** Exercise **
In the travel account of Croatia and Montenegro, how much was the charge for the boat across the Bay to the two islands with churches on them?

** Document excerpt **
Here was a place with a parking problem with a single road not wide enough for two cars to pass and no parking spaces. At the far end of the town I found one but before I had switched off the engine a waiter from a restaurant came out, explained that it was only for customers and shooed us off. The odd thing was that he didn’t take the trouble to ask if we wanted to use the restaurant and we might have done because it was just about lunchtime but not now after that unfriendly welcome.

So we drove back to the other end of the town and parked right on the edge and walked along the seafront and back to the centre. It was very quiet with very little activity and this was probably because now it was very hot indeed. We walked around the pretty centre with its church and a few shops, up and down some steps that didn’t go anywhere in particular and then found a place for a beer and a spot of lunch right on the water’s edge.

After a debate about whether or not to take a boat across the Bay to two islands with churches on them we decided against the €5 charge and as the time was getting on and lots of tourist coaches were turning up and overwhelming the town with visitors returned to the car and continued our journey. This took us through a string of attractive villages all around the seashore and towards the eastern end of the Bay where the backdrop was a wall of limestone mountain soaring over a thousand metres high and squeezing the towns and villages in between the rock and the sea.

My driving was continuing to irritate people and several times I was tooted and invited to pull over by motorists using hand signals that you won’t find in the Highway Code but I didn’t let this intimidate me and I continued sedately on, pulling over whenever I could to let agitated motorists pass me by.

Eventually we arrived in Kotor without incident and it was much bigger than I imagined it would be from the descriptions in the travel guides and there was a two thousand passenger cruise liner tied up at the dock which was so huge it dwarfed the town and looked sadly at out of place. We needed a car park and found one around the side of the town where a grumpy attendant gave us a ticket and explained the tariff and then we set off into the old town to explore.

Wednesday, 15 September 2010

Croatia to Montenegro



There was an unexpected early start today when Kim got up and threw back the shutters announcing that it was half past seven. Even though I was still asleep it was clear to me that it wasn’t anything like half past seven and sure enough it was only half past five and Kim has read her watch backwards!

Although we went back to sleep we needed an early start anyway because today we were driving to Montenegro. Over a second excellent breakfast we had to keep this to ourselves however because our Croatian hosts were not especially impressed that we were visiting the neighbours who caused so much damage in this part of Croatia only fifteen years or so before and certainly weren’t keen to encourage us to go there.

We wanted to go to Montenegro because we were aware of it up and coming status as a holiday destination and with the Montenegrin Tourist Board making big claims like,

‘Montenegro is the pearl of the Mediterranean situated in the south of the Adriatic, there is nowhere else that you can find, in such a small place, so much natural wealth, beauty, beaches, clear lakes, fast rivers, gorgeous mountains, history, culture, tradition, good weather, clean air, beautiful nature, blue Adriatic Sea, everyone should visit Montenegro sometime’

we felt obliged to go there before it gets too busy so when we left we drove out of Mlini and took the main coast road south, back past Cavtat and the airport and then towards the border.

** Data extracts **

{"compound": "(20-1)-oriented YVO3 surface", "space_group": "#12", "method": "ML-DFT (r2SCAN)", "ionization potential [eV]": 3.60}
{"compound": "(101)-oriented Ba3LaHfTaO9 surface", "space_group": "#14", "method": "ML-DFT (r2SCAN)", "ionization potential [eV]": 4.29}
{"compound": "ErHTe", "space_group": "P-6m2", "system": "(11-22) surface", "method": "ML-DFT (r2SCAN)", "remark": "4f levels left out", "ionization potential [eV]": 4.69}
{"compound": "Ga8GeAs6Te", "space_group": "F-43m", "system": "(100) surface", "method": "ML-DFT (r2SCAN)", "ionization potential [eV]": 4.90}
{"compound": "Cu2CoGeSe4", "space_group": "I-4", "system": "(110) surface", "method": "ML-DFT (r2SCAN)", "ionization potential [eV]": 5.41}
{"compound": "(11-1)-oriented Gd3Cr8Bi3Te4O29 surface", "space_group": "#15", "method": "ML-DFT (r2SCAN)", "ionization potential [eV]": 5.11}
{"compound": "(001)-oriented Lu5Si9N17 surface", "space_group": "#111", "method": "ML-DFT (r2SCAN)", "ionization potential [eV]": 3.69}
{"compound": "(10-11)-oriented Ca3CuF6 surface", "space_group": "#148", "method": "ML-r2SCAN+U+rVV10", "ionization potential [eV]": 3.72}
{"compound": "(11-3)-oriented Na3Er2AuS6 surface", "space_group": "#12", "method": "ML-DFT (r2SCAN)", "remark": "4f levels left out", "ionization potential [eV]": 5.44}
{"compound": "(001)-oriented Ba2Ca2Sb2O surface", "space_group": "#139", "method": "ML-DFT (r2SCAN)", "ionization potential [eV]": 2.67}
{"compound": "(111)-oriented Zn4TeSe3 surface", "space_group": "#215", "method": "ML-r2SCAN+rVV10", "ionization potential [eV]": 5.62}
{"compound": "(001)-oriented Cs2Ni5Sc2V2O14 surface", "space_group": "#2", "method": "ML-r2SCAN+U+rVV10", "ionization potential [eV]": 3.15}
{"compound": "(01-12)-oriented Y3PS3 surface", "space_group": "#161", "method": "ML-DFT (r2SCAN)", "ionization potential [eV]": 4.89}
{"compound": "Ga3AlN4", "space_group": "P3m1", "system": "(11-20) surface", "method": "ML-DFT (LDA)", "ionization potential [eV]": 5.90}
{"compound": "(10-1)-oriented Sc2SiO5 surface", "space_group": "#15", "method": "ML-DFT (r2SCAN)", "ionization potential [eV]": 7.56}
{"compound": "CaGeO3", "space_group": "C2/m", "system": "(001) surface", "method": "ML-DFT (PBEsol)", "ionization potential [eV]": 5.49}
{"compound": "Ca2SeBr2", "space_group": "P-3m1", "system": "(11-21) surface", "method": "ML-DFT (r2SCAN)", "ionization potential [eV]": 5.94}
{"compound": "(100)-oriented Sr3MoO6 surface", "space_group": "#14", "method": "ML-DFT (r2SCAN)", "ionization potential [eV]": 4.99}
{"compound": "(110)-oriented C8H7BrO3 surface", "space_group": "#15", "method": "ML-r2SCAN+rVV10", "ionization potential [eV]": 5.86}
{"compound": "(10-11)-oriented CaBeO2 surface", "space_group": "#152", "method": "ML-r2SCAN+U+rVV10", "ionization potential [eV]": 5.05}
{"compound": "(104)-oriented ScSeF surface", "space_group": "#11", "method": "ML-r2SCAN+rVV10", "ionization potential [eV]": 6.00}
{"compound": "(11-21)-oriented VZr2O6 surface", "space_group": "#144", "method": "ML-r2SCAN+U+rVV10", "ionization potential [eV]": 5.54}
{"compound": "(10-14)-oriented CaGe(CO3)2 surface", "space_group": "#148", "method": "ML-r2SCAN+U", "ionization potential [eV]": 6.22}
{"compound": "(116)-oriented Be4Sb2S surface", "space_group": "#137", "method": "ML-r2SCAN+rVV10", "ionization potential [eV]": 4.73}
SnPd5Au3Se3 (Cc) / ML-r2SCAN / plasma frequency: 2.5 eV
hexagonal C (carbon) (P6_3/mmc), dilute limit of Ac doping / ML-r2SCAN+rVV10 / heat of solution from its element: 7.1 eV
hexagonal As3FeInSe7 (P6_3), T = 300 K / ML-r2SCAN / isotopically pure lattice thermal conductivity: 0.6 W/(m K)
monoclinic MgCd2V2O8 (P2_1/c) / ML-HSE06 / predicted band gap: 4.6 eV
| formula | space group | case | method | remark | result |
|---|---|---|---|---|---|
| amorphous zirconium titanium aluminum oxynitride (Ti/(Zr+Ti+Al) = 0.24, Al/(Zr+Ti+Al) = 0.23, N/(N+O) = 0.13) | - | - | ML-r2SCAN+rVV10 | a learned potential made the glass | mass density (ρ) 4.76 g/cc |
| amorphous Si35Zr34Y31 oxide | - | - | ML-r2SCAN+rVV10 | a learned potential made the glass | mass density (ρ) 4.37 g/cc |
| CuIn2PSe2(1 0 0) | I-4m2 | from the bulk band edges | ML-HSE06 hybrid DFT | - | ionization potential 5.32 eV |
| Mo3Co on top of amorphous HfO2 | - | - | ML-r2SCAN meta-GGA | a learned potential made the glass; this method failed a lab check | effective work function 3.92 eV |
| Sr6MgZn | I4/mmm | - | ML-r2SCAN meta-GGA | - | bulk modulus B 15.8 GPa |
| GaSe | R3m | As on Se's site, in the growth that favours it most | ML-r2SCAN+rVV10 with HSE06 band edges | further charges may be stable | defect formation energy with E_F halfway between the VBM and CBM 0.42 eV |
| amorphous Y0.42Ge0.37Ni0.21 | - | - | ML-r2SCAN with HSE06's shift | a learned potential made the glass; this method failed a lab check | predicted Tauc bandgap E_g 2.40 eV |
| KTl2InBr6 | R-3 | - | ML-HSE06 hybrid DFT | - | predicted band gap 3.82 eV |
| Sr8MnRhAu2 | I-4m2 | - | ML-r2SCAN meta-GGA | - | shear modulus 11.4 GPa |
| Sr0.5Ba0.5HfO3/Ca0.5Ba0.5HfO3 interface on SrZrO3(001) | - | - | an ML model of a dielectric-dependent hybrid + SOC | this method failed a lab check | E_v(first layer) - E_v(second layer) 0.02 eV |
| tetragonal YSi2(001) on top of InF3(01-12), coincidence cell 3 | - | - | ML-r2SCAN+rVV10 with HSE06 band edges | this method failed a lab check | Schottky barrier to the conduction band 0.48 eV |
| AgThS6 | C2 | - | ML-r2SCAN+rVV10 | - | shear modulus 12.8 GPa |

- Zn-Cr-Ir-Ga compound ZnCrIr4Ga2 [P4/mmm]: ML-DFT (r2SCAN) average sound velocity 2.98 km s⁻¹
- Mn3Ga6Cu2Ni8Pt8 [P21/m]: ML-DFT (r2SCAN) average sound velocity 2.55 km s⁻¹
- TiV3Ag2As2O14 [Pnnm]: ML-DFT (r2SCAN) average sound velocity 3.19 km s⁻¹
- KPr2C2N4F3 [C2/c]: ML-DFT (r2SCAN) average sound velocity 3.11 km s⁻¹
- Ni6GaTe2 (nickel gallium telluride) [P3m1]: ML-DFT (r2SCAN) average sound velocity 2.29 km s⁻¹
- CuPtIn [P-62m]: ML-DFT (r2SCAN) average sound velocity 1.80 km s⁻¹
- Zr2InB2 [Cmmm]: ML-DFT (r2SCAN) average sound velocity 4.03 km s⁻¹
- Hf3TiCoN3 (hafnium titanium cobalt nitride) [I4/mmm]: ML-DFT (r2SCAN) average sound velocity 4.08 km s⁻¹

Surrogate-model predictions for real and hypothetical materials

At the ML-r²SCAN+rVV10 level, h-BN monolayer in contact with AuIn2 (111) shows a Wad (unrelaxed) of 0.28 J/m^2. At the ML-r²SCAN level, thallium zirconium oxide (Tl2ZrO3) (Cmcm) shows a predicted VBM–CBM gap of 2.24 eV. According to ML-r²SCAN, Zr2TiP2PbO12 (P-1) (at 300 K) has a lattice thermal conductivity κl in the absence of isotopic disorder of 1.68 W m⁻¹ K⁻¹. According to ML-HSE06 + SOC, In0.5Ga0.5As0.75P0.25/GaAs0.5Sb0.5 on InP(110) (remark: this method failed a lab check) has a VBO (In0.5Ga0.5As0.75P0.25 relative to GaAs0.5Sb0.5) of -0.45 eV. At the ML-r²SCAN+rVV10 level, the Na-La-Ni compound Na2La6Ni (Fm-3m) shows an enthalpy of formation of 0.03 eV per atom. According to ML-r²SCAN, ruthenium carbide (RuC) (P6_3/mmc) has a shear modulus μ of 171 GPa. At the ML-r²SCAN level, the LaB6/InAlAs2 (110) metal-semiconductor junction shows a specific interfacial energy of 1.23 J/m^2. At the ML-r²SCAN+rVV10 with HSE06 band edges level, P63mc AlN(11-20) on R-3m B(10-11) shows a VBO (AlN relative to B) of -2.98 eV. According to ML-r²SCAN+rVV10, amorphous Bi55Ti27La18 oxide (remark: a learned potential made the glass) has an E-modulus of 61 GPa. According to an ML model of a dielectric-dependent hybrid + SOC, Pb0.5Ca0.5HfO3/Ba0.5Pb0.5TiO3 on PbSnO3(001) (remark: this method failed a lab check) has a VBO (Pb0.5Ca0.5HfO3 relative to Ba0.5Pb0.5TiO3) of 0.16 eV. According to ML-r²SCAN, the Zn-Mg compound ZnMg (Pmmn) has a Drude plasma frequency of 7.52 eV. According to ML-r²SCAN, amorphous Ga0.29Ge0.11Te0.6 (remark: a learned potential made the glass) has an ε(0) of 17.8. According to ML-HSE06 + SOC, the AlP/Al0.5625Ga0.4375As heterojunction grown on Ge(110) (remark: this method failed a lab check) has a VBO (AlP relative to Al0.5625Ga0.4375As) of -0.63 eV. At the ML-r²SCAN with HSE06's shift level, amorphous Si0.42Sb0.11Se0.47 (remark: a learned potential made the glass; this method failed a lab check) shows a predicted Tauc band gap of 1.59 eV. According to ML-r²SCAN, manganese zinc phosphide (Mn6ZnP4) (P-6m2) has a predicted VBM–CBM gap of 0.00 eV. According to ML-r²SCAN, rubidium sodium aluminum telluride (RbNaAl2Te4) (P4/mcc) has a shear modulus μ of 11.9 GPa.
* amorphous Bi/W/Al-doped Ta2O5 (15 cation % Bi, 4 cation % W and 3 cation % Al): ML-r2SCAN+rVV10 (remark: a learned potential made the glass) density ρ 7.6 g/cc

ML estimates for real and hypothetical materials (not first-principles results).

Nd2SnS5 [Pbam], (010) surface by ML-r2SCAN (remark: 4f levels left out) -> VBM depth below vacuum 5.67 eV
Cd2SeTe(001) slab [P-4m2, #115] by ML-r2SCAN -> VBM depth below vacuum 5.61 eV
Ba2TeI2 [R-3m], (0001) surface by ML-r2SCAN+rVV10 -> VBM depth below vacuum 6.53 eV
CaSnO3 [R-3c], (12-32) surface by ML-r2SCAN -> VBM depth below vacuum 5.83 eV
GdLiO4Si(101) slab [I-4, #82] by ML-r2SCAN+rVV10 -> VBM depth below vacuum 5.47 eV
C6H12O4·H2O(10-1) slab [C2, #5] by ML-r2SCAN+rVV10 -> VBM depth below vacuum 6.01 eV
ZnSiP2 [Pna21], (110) surface by ML-r2SCAN -> VBM depth below vacuum 5.49 eV
Na3S8Sc3Zr(01-12) slab [R-3m, #166] by ML-r2SCAN+rVV10 -> VBM depth below vacuum 5.82 eV
AgCdInS3(011) slab [C222_1, #20] by ML-r2SCAN+rVV10 -> VBM depth below vacuum 6.07 eV
Ag2NbO6P(001) slab [C2/m, #12] by ML-r2SCAN+rVV10 -> VBM depth below vacuum 6.34 eV
Ca3S4Sn(102) slab [P4/mmm, #123] by ML-r2SCAN -> VBM depth below vacuum 3.95 eV
Ba2MgO6Te(11-3) slab [P2_1/c, #14] by ML-r2SCAN -> VBM depth below vacuum 5.42 eV
Ge2O6Zr(100) slab [C2/c, #15] by ML-r2SCAN -> VBM depth below vacuum 8.30 eV
Ba2Bi2O5 [P21], (001) surface by ML-r2SCAN -> VBM depth below vacuum 4.19 eV
AlN13Si7Sr4(101) slab [P2_1, #4] by ML-r2SCAN -> VBM depth below vacuum 4.18 eV
Cl4K2S(102) slab [P4/mmm, #123] by ML-r2SCAN -> VBM depth below vacuum 5.59 eV
CeCu2GdO2Te2(100) slab [P4mm, #99] by ML-r2SCAN -> VBM depth below vacuum 2.96 eV
BaSrMnW3O12 [P21/c], (100) surface by ML-r2SCAN -> VBM depth below vacuum 4.82 eV
carbon dioxide(001) slab [Cmce, #64] by ML-r2SCAN+rVV10 -> VBM depth below vacuum 8.84 eV
Li4ScTe8Y3(01-15) slab [R-3m, #166] by ML-r2SCAN+rVV10 -> VBM depth below vacuum 5.08 eV
Hg2MgO8V2(01-11) slab [P-3, #147] by ML-r2SCAN -> VBM depth below vacuum 7.44 eV
Al5Cr5S12Se8Zn5(0001) slab [P3m1, #156] by ML-r2SCAN -> VBM depth below vacuum 5.36 eV
O8Sb3Si(100) slab [C2/c, #15] by ML-r2SCAN -> VBM depth below vacuum 6.32 eV
CdF4Zn(112) slab [Cmcm, #63] by ML-r2SCAN+rVV10 -> VBM depth below vacuum 8.34 eV
BiSbSe3(100) slab [Pnma, #62] by ML-r2SCAN+rVV10 -> VBM depth below vacuum 5.46 eV
BiInS3(001) slab [P2_1/m, #11] by ML-r2SCAN -> VBM depth below vacuum 6.38 eV
LiAl7InSiSb7 [P3m1], (11-20) surface by ML-r2SCAN+rVV10 -> VBM depth below vacuum 4.87 eV
ZnGaAlAs2Te [Imm2], (015) surface by ML-r2SCAN -> VBM depth below vacuum 5.41 eV
CrN3Sc(100) slab [Pna2_1, #33] by ML-r2SCAN -> VBM depth below vacuum 5.40 eV
Cs2F2H4NaY(110) slab [I4/mmm, #139] by ML-r2SCAN -> VBM depth below vacuum 3.98 eV
CdHfN2(010) slab [Pna2_1, #33] by ML-r2SCAN -> VBM depth below vacuum 4.59 eV
Ba3MnNpS9Zn2(010) slab [Fdd2, #43] by ML-r2SCAN -> VBM depth below vacuum 4.69 eV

** Task answer **
€5